Stop the git abuse
jkeating at redhat.com
Wed May 23 15:30:13 UTC 2012
On 05/22/2012 11:53 PM, Panu Matilainen wrote:
> Well, here's what I see after drop_caches=3 from 'strace -tt fedpkg
> verrel' on kernel.spec which is one of the most complicated specs in
> Fedora land:
> 09:09:06.928011 fedpkg exec
> 09:09:12.699345 python imports done
> 09:09:13.510192 rpm exec
> 09:09:15.345425 rpm exit
> 09:09:15.385441 fedpkg exit
> So by the look of things, 2/3 of the execution time is spent importing
> python modules. The rpm execution time is heavily dependent on what the
> spec actually does, eg in case of kernel.spec this includes ~50
> fork+execs of shell, getconf and two python invocations from executing
> shell macros.
> From plain rpmspec parsing POV (shell macros aside), at top of
> callgrind charts sits the rpm bad performance hallmark pattern of
> repeated insert/delete, qsort and bsearch cycles (on macros). Changing
> the macros engine to use a hash table instead has been on my todo list
> for some time now, just not very high in the priorities as spec parse
> isn't exactly the most time-critical thing rpm does.

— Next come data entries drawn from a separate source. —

Calculated properties

The (100) surface of LiAgMoO4 (I-4) (5.0 Å film) was studied in HSEsol, where its electron affinity equals 3.55 eV.
A (111) film of CeO2 (about 9 Å thick) was studied in PBEsol, where its electron affinity equals 4.39 eV.
Cs₂MnSnTe₄ (P1̄) was studied in r2SCAN+rVV10, where its largest spin moment on one atom equals 4.504 μB.
In_Mg in MgYCuP₂ (P3m1) (1 out of 9) was studied in PET-OMat-S (machine-learned potential), where its substitution energy equals 1.44 eV.
Within r2SCAN+SOC, As_S (site 3 of 3) in ordered PbS₀.₇₅Se₀.₂₅ (Cmmm) (1 out of 12) is found to have a substitution energy of 1.60 eV.
RbNdO₂ (R3̄m) was studied in r2SCAN, where its largest spin moment on one atom equals 2.678 μB.
Within PBEsol, V₂TiO₅ (Cmcm) is found to have a calculated band gap of 0.00 eV.
Within PBEsol+DMFT, Ca₂MnSnSe₄ (P2/m) is found to have a largest lasting moment of a d shell in the paramagnet of 4.862 μB and a largest instantaneous moment of a d shell of 4.876 μB.
The (010) surface of Ag2AsS3 (Imm2) (22.8 Å film) was studied in LDA, where its calculated band gap equals 0.00 eV.
Ag_Ti in B2 TiRu (1 out of 16) was studied in r2SCAN, where its density of states within about 0.4 eV of the Fermi level equals 0.331 states/eV per atom.
Within r2SCAN+D3(BJ), F_O in K₄IrO₄ (C2/m) (1 out of 16) is found to have a largest spin moment on one atom of 1.354 μB.
Sn_Al in Cr₂AlC (R3̄m) (1 out of 7) was studied in LDA, where its density of states within about 0.4 eV of the Fermi level equals 0.981 states/eV per atom, its spin polarisation near the Fermi level equals -6.66 %, its net spin moment of the cell equals 6.23 μB and its largest spin moment on one atom equals 0.482 μB.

[PBE+D3(BJ)] BiSbTe₃ [C2/m, monoclinic], nanosheet, 2-layer: mean electron effective mass = 0.09 m_e
[PBEsol+U] CdZnAl₂Ga₂O₈ [Imm2, orthorhombic]: mean electron effective mass = 0.27 m_e
[PBE+D3(BJ)] InAlO₃ [C2/m, monoclinic]: mean electron effective mass = 0.29 m_e
[PBE+D3(BJ)] Bi₂ScSbSe₂Te₄ [Pm, monoclinic] (remark: doubtful): mean electron effective mass = 0.31 m_e
[GGA-PBE] Cs₄BiNbBr₉Cl₃ [Cm, monoclinic] (remark: doubtful): mean electron effective mass = 3.66 m_e
[GGA-PBEsol] Ga2Al3P2As3 [Imm2]: mean electron effective mass = 0.20 m_e
[GGA-PBE] K₃B₂Ta₂NbO₁₂ [Amm2, orthorhombic]: mean electron effective mass = 0.61 m_e
[LDA] ordered Sn₀.₅Ge₀.₅Se [Pmc2₁, orthorhombic], nanosheet, 1-layer-thick film: mean electron effective mass = 0.31 m_e
[GGA-PBE] PbZnO₂ [P4mm, tetragonal], nanosheet, 2-layer: mean electron effective mass = 0.38 m_e
[rSCAN] ε-InSe [P-6m2]: mean electron effective mass = 0.10 m_e; vs measured: InSe (phase not stated): electron mass = 0.143 m_e
[r²SCAN+rVV10] Al₂TaNbO₈ [Cm, monoclinic]: mean electron effective mass = 2.67 m_e
[PBE+D3] Na₂Ba₆BiSbO₁₂ [R3̄, rhombohedral]: mean electron effective mass = 0.68 m_e
[LDA] BN (boron nitride) [P6̄m2, hexagonal], nanosheet, 2-layer (remark: doubtful): mean electron effective mass = 0.49 m_e
[GGA-PBEsol] MnZrO₃ [R3c, rhombohedral] (remark: not the ground state): mean electron effective mass = 2.13 m_e
[GGA-PBEsol] PbSbAsO₆ [P312, trigonal]: mean electron effective mass = 0.36 m_e
[GGA-PBEsol] K₄SnI₆ [Pbam, orthorhombic]: mean electron effective mass = 0.77 m_e
[r²SCAN+D4] In4Ga2Se5S [Cm], sheet, 1 layer: mean electron effective mass = 0.22 m_e
[LAK] BaSrHfTiO₆ [Pmmm, orthorhombic]: mean electron effective mass = 0.75 m_e
[GGA-PBE] Cd₃HgSeS₃ [Pm, monoclinic]: mean electron effective mass = 0.07 m_e
[LAK] Hf₆ZrSnO₁₆ [Amm2, orthorhombic]: mean electron effective mass = 1.09 m_e
[rev-vdW-DF2] MoO₂Br₂ (molybdenum dibromide dioxide) [Cc, monoclinic] (remark: doubtful): mean electron effective mass = 0.99 m_e
[GGA-PBE] Al₆AsP₂Sb₃ [Cm, monoclinic]: mean electron effective mass = 0.15 m_e
[GGA-PBEsol] GaAl₄As₂P₃ [P1, triclinic] (remark: doubtful): mean electron effective mass = 0.32 m_e
[r²SCAN] Zn₃Cd₅S₄Se₂Te₂ [Cm, monoclinic]: mean electron effective mass = 0.13 m_e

Calculated properties

clean (110) facet of W, reaction MoCp2H2 → MoH(C5H5)2* + H* (MoCp2H2 = bis(cyclopentadienyl)dihydridomolybdenum) at a full inhibitor layer of acetylacetone (enol) (bound by Hacac → C5H7O2* + ½ H2; 2.7 per nm²), less one molecule per cell,, surface cell area 1.48 nm² by r²SCAN+rVV10 (remark: an unconfirmed saddle) → Bader charge of the reacting W atom at the transition state 0.32 e, Bader charge of the reacting Mo atom at the transition state 0.90 e, Bader charge of the reacting H atom at the transition state -0.42 e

formula	space group	theory	result
Fe2O7P2	C2/m	r2SCAN+U shifted to the HSE06 gap	absorption threshold for vertical transitions at α = 1 μm⁻¹ 3.95 eV; calculated offset of the absorption onset above the band gap 0.19 eV; absorption threshold for vertical transitions at α = 10 μm⁻¹ 6.32 eV; direct absorption coefficient at 589 nm 0.00 per μm; ideal solar cell efficiency η (thickness L = 0.5 μm, direct absorption) 0.1 %
Al3Mn4V2	P-3m1	r²SCAN	nearest-neighbour Mn–Al distance 2.57 Å; nearest-neighbour V–Mn distance 2.60 Å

OOps, I hope my message didn't come across as placing blame or throwing
rpm under the bus. I suspected it was a spec much like the kernel that
does a lot of complicated macro work to figure out things like name,
version, release. Also, I meant it as something I can't do much about
in fedpkg land.
fedpkg does do a fair amount of python imports. I could probably move
some of those around to be more lazy loaded when a property that
requires them gets accessed, but that makes the code harder to manage.
In practical usage on simple rpms, the amount of time I wait for verrel
to return is so small as to not really interrupt my work flow.
$ time fedpkg verrel
half of a second.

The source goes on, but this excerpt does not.